Tales of my Thanksgiving weekend adventures and the Turkish food that followed will have to wait until I finish writing the feature I’m working on for our December 10 issue, but I did want to comment on Chris Cheung’s new job. The bright kids at Eater reported that he’s the new chef at Monkey Bar, and Chris just confirmed that to me (in fact, he's been there for six or seven weeks).
I wrote a profile of Chris, a protégé of Ed Brown and then of Jean-Georges Vongerichten, way back in 2000, when he was working on opening his first restaurant, Tiger Blossom, in the East Village. It failed to thrive and closed shortly after 9/11. So it goes.

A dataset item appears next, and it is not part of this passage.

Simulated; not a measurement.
{"material": "amorphous Ta₆₄Hf₂₇Si₉ oxide", "family": "optical oxide films and glasses", "design": {"base": "Ta", "second": "Hf", "second_percent": 27, "third": "Si", "third_percent": 9, "fourth": null, "fourth_percent": 0}, "nominal_atomic_percent": {"Hf": 8.13, "O": 69.88, "Si": 2.71, "Ta": 19.28}, "method": "One cell of this glass, which learned potentials quenched from the melt and DFT then relaxed. One cell's values scatter about the glass's. Springs kept the hot anions from pairing. So fast a quench leaves more disorder than a real glass has, and the composition may really crystallise or unmix. VASP then calculated the cells in r²SCAN+rVV10 at one k-point, without spin. A cell counts as relaxed if no force is over 0.15 eV/Å. A learned potential proposes how the ions follow a strain or a field, and directions in which it slides are pinned. That can leave one cell's modulus a fifth too high. The moduli are Voigt's averages, an upper bound. Neighbours are counted within 1.32 times the cation's usual distance to its three nearest anions, and their means are over the cations. The mean bond length averages each kind of bond's median. The formation energy is from the elements' crystals and molecules, whose runs had their own cutoff and k-meshes, with no correction. The electrons' responses are plain r²SCAN's. The spectrum is of independent electrons on a finer mesh, with the empty bands raised by HSE06's shift. Tauc's line is fitted where α is 30,000 to 200,000 per cm, and no gap is given where it ends well below the cells' lowest transitions. The index is at 633 nm, from ε∞ in a finite field, with that spectrum's dispersion.", "check_against_measurements": {"summary": "Against measurements on dense films and bulk glasses of oxides and oxynitrides, this method's mean error, and its root-mean-square error in a change, were: density 1% low and 5% (45 cases); Young's modulus 18% low and 21% (29 cases); index 1% high and 3% (34 cases); dielectric constant κ 3% low and 37% (76 cases); Tauc gap 13% low and 23% (31 cases, and 1 with no value). Over amorphous materials of all sorts, they were 1% high and 2% for 50 bond lengths, and 1% high and 13% for 53 coordination numbers. No formation energy or thermal conductivity was compared.", "properties": {"density": {"bar": "met", "least_change_taken_as_resolved": "12%"}, "Young's modulus": {"bar": "missed, with an error in a change of 21% (23% among films), against a bar of 11% and 64% for predicting no change", "least_change_taken_as_resolved": "26%"}, "refractive index": {"bar": "missed, with an error in a change of 4.1% among films, against a bar of 3.5% and 19% for predicting no change", "least_change_taken_as_resolved": "7%"}, "dielectric constant κ": {"bar": "missed, with an error in a change of 37% (45% among films), against a bar of 15% and 90% for predicting no change", "least_change_taken_as_resolved": "57%"}, "Tauc gap": {"bar": "missed, with an error in a change of 23%, against a bar of 9% and 39% for predicting no change", "least_change_taken_as_resolved": "26%"}, "mean bond length": {"bar": "missed, with an error in a change of 2.7% among films, against a bar of 2% and 22% for predicting no change", "least_change_taken_as_resolved": "4%"}, "mean coordination number": {"bar": "missed, with an error in a change of 13% (15% among films), against a bar of 10% and 69% for predicting no change", "least_change_taken_as_resolved": "17%"}}}, "atoms_in_the_cell": {"Hf": 8, "O": 72, "Si": 3, "Ta": 20}, "density_g_per_cm3": 7.703, "youngs_modulus_gpa": 107.477, "mean_coordination": 5.581, "mean_bond_length_angstrom": 1.96, "formation_energy_ev_per_atom": -3.184, "static_dielectric_constant": 17.785, "refractive_index": 2.086, "tauc_gap_ev": 4.796, "bulk_modulus_gpa": 77.909, "shear_modulus_gpa": 42.311, "electronic_dielectric_constant": 4.189, "hse06_gap_between_levels_at_gamma_ev": 4.626, "failures": [], "structure_from_the_learned_potential": {"cubic_cell_side_angstrom": 11.131, "positions_angstrom": {"Hf": [[1.985, 1.382, 10.194], [9.876, 0.965, 10.227], [9.4, 6.456, 2.408], [10.89, 8.366, 10.493], [3.527, 6.838, 10.452], [0.167, 4.057, 8.575], [0.263, 0.269, 7.628], [5.267, 2.695, 9.4]], "O": [[2.874, 5.534, 0.546], [3.381, 8.036, 4.88], [8.036, 7.464, 3.865], [2.225, 1.285, 4.404], [2.188, 6.119, 6.205], [2.377, 0.559, 8.295], [0.473, 1.36, 0.387], [5.506, 6.543, 10.4], [7.579, 0.955, 6.195], [0.739, 5.98, 8.751], [2.046, 3.634, 7.778], [6.227, 9.092, 2.419], [1.741, 8.009, 10.726], [9.435, 9.294, 2.671], [3.533, 2.506, 10.323], [4.783, 4.176, 8.159], [4.543, 1.921, 3.185], [10.091, 9.819, 6.482], [2.652, 8.803, 8.362], [4.682, 9.767, 7.103], [1.739, 10.914, 2.33], [0.185, 1.823, 6.43], [9.372, 0.877, 8.133], [10.808, 1.694, 2.687], [7.088, 2.8, 8.277], [8.044, 0.132, 3.665], [10.754, 4.881, 6.579], [4.072, 8.408, 0.518], [10.996, 6.373, 4.002], [0.817, 8.049, 5.97], [7.04, 8.614, 11.12], [4.242, 4.331, 2.385], [10.179, 4.578, 2.188], [9.525, 2.745, 4.797], [1.345, 10.502, 6.194], [7.576, 2.427, 2.591], [8.491, 7.388, 6.609], [4.008, 10.543, 1.641], [2.648, 10.634, 10.518], [6.033, 5.279, 4.228], [9.254, 2.642, 0.326], [6.36, 2.769, 4.897], [3.241, 6.326, 8.455], [4.355, 10.44, 4.407], [7.548, 5.309, 9.325], [9.33, 0.183, 1.014], [6.756, 9.469, 5.137], [5.069, 9.936, 9.894], [0.337, 1.89, 9.055], [6.401, 0.27, 0.994], [8.68, 5.188, 4.287], [2.284, 8.156, 2.435], [7.711, 9.887, 8.038], [2.291, 5.754, 3.22], [5.789, 7.221, 5.933], [11.032, 8.243, 8.325], [8.896, 7.753, 9.541], [6.321, 2.962, 11.107], [10.285, 7.207, 0.848], [7.835, 6.121, 1.102], [10.694, 10.348, 9.58], [5.383, 0.892, 8.486], [0.303, 3.982, 10.638], [7.548, 4.893, 6.729], [1.732, 3.548, 1.784], [3.793, 4.01, 5.434], [7.824, 0.904, 10.064], [10.754, 11.032, 4.345], [0.803, 3.604, 4.331], [0.582, 8.959, 3.886], [0.339, 9.636, 0.888], [9.391, 3.763, 8.476]], "Si": [[2.748, 4.806, 1.98], [0.253, 9.637, 5.359], [7.898, 4.217, 8.181]], "Ta": [[7.319, 6.171, 5.339], [0.434, 1.753, 4.584], [11.05, 3.234, 1.181], [7.918, 1.828, 4.472], [9.11, 8.625, 7.765], [4.963, 3.725, 4.031], [1.53, 7.315, 7.668], [7.679, 9.371, 3.493], [5.653, 9.712, 0.602], [10.669, 10.789, 2.264], [10.467, 4.686, 4.825], [3.305, 4.763, 7.168], [1.736, 7.356, 4.137], [2.367, 9.411, 1.069], [7.468, 0.699, 8.049], [3.481, 0.42, 3.254], [4.961, 8.909, 5.516], [7.514, 1.835, 0.811], [3.713, 10.34, 8.668], [7.355, 6.762, 10.575]]}}, "structure_relaxed_by_dft": {"cubic_cell_side_angstrom": 11.064, "positions_angstrom": {"Hf": [[1.959, 1.396, 10.152], [9.787, 0.99, 10.166], [9.331, 6.439, 2.409], [10.832, 8.302, 10.404], [3.515, 6.81, 10.337], [0.178, 4.043, 8.512], [0.264, 0.242, 7.611], [5.2, 2.705, 9.347]], "O": [[2.841, 5.506, 0.484], [3.353, 8.022, 4.882], [7.995, 7.406, 3.857], [2.253, 1.284, 4.413], [2.154, 6.089, 6.114], [2.344, 0.577, 8.259], [0.439, 1.323, 0.404], [5.5, 6.524, 10.313], [7.523, 0.934, 6.164], [0.727, 5.989, 8.733], [2.039, 3.622, 7.708], [6.124, 8.973, 2.48], [1.75, 7.974, 10.645], [9.368, 9.223, 2.652], [3.48, 2.556, 10.283], [4.76, 4.178, 8.096], [4.566, 1.904, 3.094], [9.975, 9.757, 6.393], [2.633, 8.786, 8.29], [4.693, 9.689, 7.081], [1.732, 10.876, 2.297], [0.16, 1.827, 6.436], [9.294, 0.83, 8.092], [10.751, 1.701, 2.687], [7.014, 2.747, 8.23], [7.935, 0.157, 3.612], [10.675, 4.874, 6.562], [4.064, 8.335, 0.517], [10.93, 6.356, 3.983], [0.775, 8.002, 5.905], [7.085, 8.549, 0.07], [4.256, 4.311, 2.28], [10.154, 4.572, 2.216], [9.484, 2.731, 4.785], [1.31, 10.458, 6.13], [7.469, 2.498, 2.612], [8.453, 7.3, 6.551], [3.999, 10.457, 1.643], [2.674, 10.598, 10.462], [6.008, 5.267, 4.139], [9.178, 2.642, 0.356], [6.291, 2.757, 4.928], [3.233, 6.315, 8.338], [4.414, 10.418, 4.403], [7.543, 5.236, 9.293], [9.237, 0.189, 1.014], [6.804, 9.392, 5.182], [5.086, 9.842, 9.856], [0.317, 1.884, 9.01], [6.374, 0.245, 1.036], [8.626, 5.132, 4.243], [2.3, 8.105, 2.426], [7.615, 9.796, 8.014], [2.285, 5.707, 3.174], [5.739, 7.138, 5.915], [10.971, 8.262, 8.237], [8.864, 7.688, 9.47], [6.248, 2.958, 11.054], [10.199, 7.155, 0.817], [7.764, 6.022, 1.145], [10.647, 10.305, 9.543], [5.258, 0.876, 8.45], [0.309, 3.949, 10.576], [7.503, 4.822, 6.685], [1.747, 3.494, 1.767], [3.765, 3.991, 5.329], [7.733, 0.913, 10.013], [10.657, 10.978, 4.301], [0.833, 3.581, 4.334], [0.572, 8.918, 3.825], [0.338, 9.563, 0.875], [9.345, 3.652, 8.419]], "Si": [[2.748, 4.773, 1.921], [0.218, 9.578, 5.299], [7.861, 4.15, 8.134]], "Ta": [[7.278, 6.118, 5.306], [0.452, 1.732, 4.596], [10.982, 3.215, 1.196], [7.853, 1.839, 4.464], [9.035, 8.571, 7.694], [4.959, 3.712, 3.941], [1.525, 7.304, 7.598], [7.624, 9.318, 3.488], [5.64, 9.608, 0.635], [10.613, 10.737, 2.229], [10.417, 4.659, 4.795], [3.298, 4.743, 7.059], [1.731, 7.302, 4.112], [2.36, 9.351, 1.054], [7.397, 0.672, 8.02], [3.49, 0.426, 3.236], [4.964, 8.858, 5.482], [7.435, 1.838, 0.845], [3.742, 10.333, 8.634], [7.349, 6.696, 10.542]]}}, "run_times": ["melt and quench on the learned potential PET-MAD-S 1.6 (with VASP's single points, to correct its pressure), 6 runs (96 to 103 atoms): 7,279 to 9,492 s each on 4 vCPUs (AMD EPYC).", "r²SCAN+rVV10 relaxation in VASP, 6 runs (96 to 103 atoms): 554 to 2,420 s each on 16 vCPUs (AMD EPYC, Intel Xeon).", "r²SCAN response to a field in VASP, 4 runs (96 to 103 atoms): 826 to 3,635 s each on 16 vCPUs (AMD EPYC, Intel Xeon).", "r²SCAN+rVV10 force constants in VASP, 4 runs (96 to 103 atoms): 543 to 833 s each on 16 vCPUs (AMD EPYC, Intel Xeon).", "r²SCAN+rVV10 elastic constants in VASP, 6 runs (96 to 103 atoms): 923 to 1,409 s each on 16 vCPUs (AMD EPYC, Intel Xeon).", "HSE06 levels in VASP, 4 runs (96 to 103 atoms): 147 to 314 s each on 16 vCPUs (AMD EPYC, Intel Xeon).", "r²SCAN optical spectrum in VASP, 4 runs (96 to 103 atoms): 654 to 1,137 s each on 16 vCPUs (AMD EPYC, Intel Xeon)."]}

He resurfaced some time later at Little Bistro in Brooklyn, and then turned some heads as chef of Almond Flower Bistro, on the edge of Chinatown.
Now here’s the interesting thing: Patricia Yeo, the chef Chris is replacing at Monkey Bar, left, if I recall correctly, following bad reviews and a sense that the food she wanted to cook was a bit more radical than the Glaziers, who own Monkey Bar, wanted it to be, and perhaps more radical than their guests wanted to eat. That happens; sometimes a great chef is not a great fit with a particular restaurant. Chris knows that: He left Almond Flower over a disagreement with the owners there over his menu, which they deemed to be more radical than they wanted.
Obviously I wish all parties involved much good fortune and success.
Here’s another funny thing. When I interviewed Chris for that profile back in 2000, I did it over lunch at AZ, the restaurant where Patricia first was put on the map in New York (AZ has since closed; it was where BLT Fish is now).
*This is a term used in both Chinese and Thai cultures. It refers to when you punish one creature to frighten another one — to make an example of someone.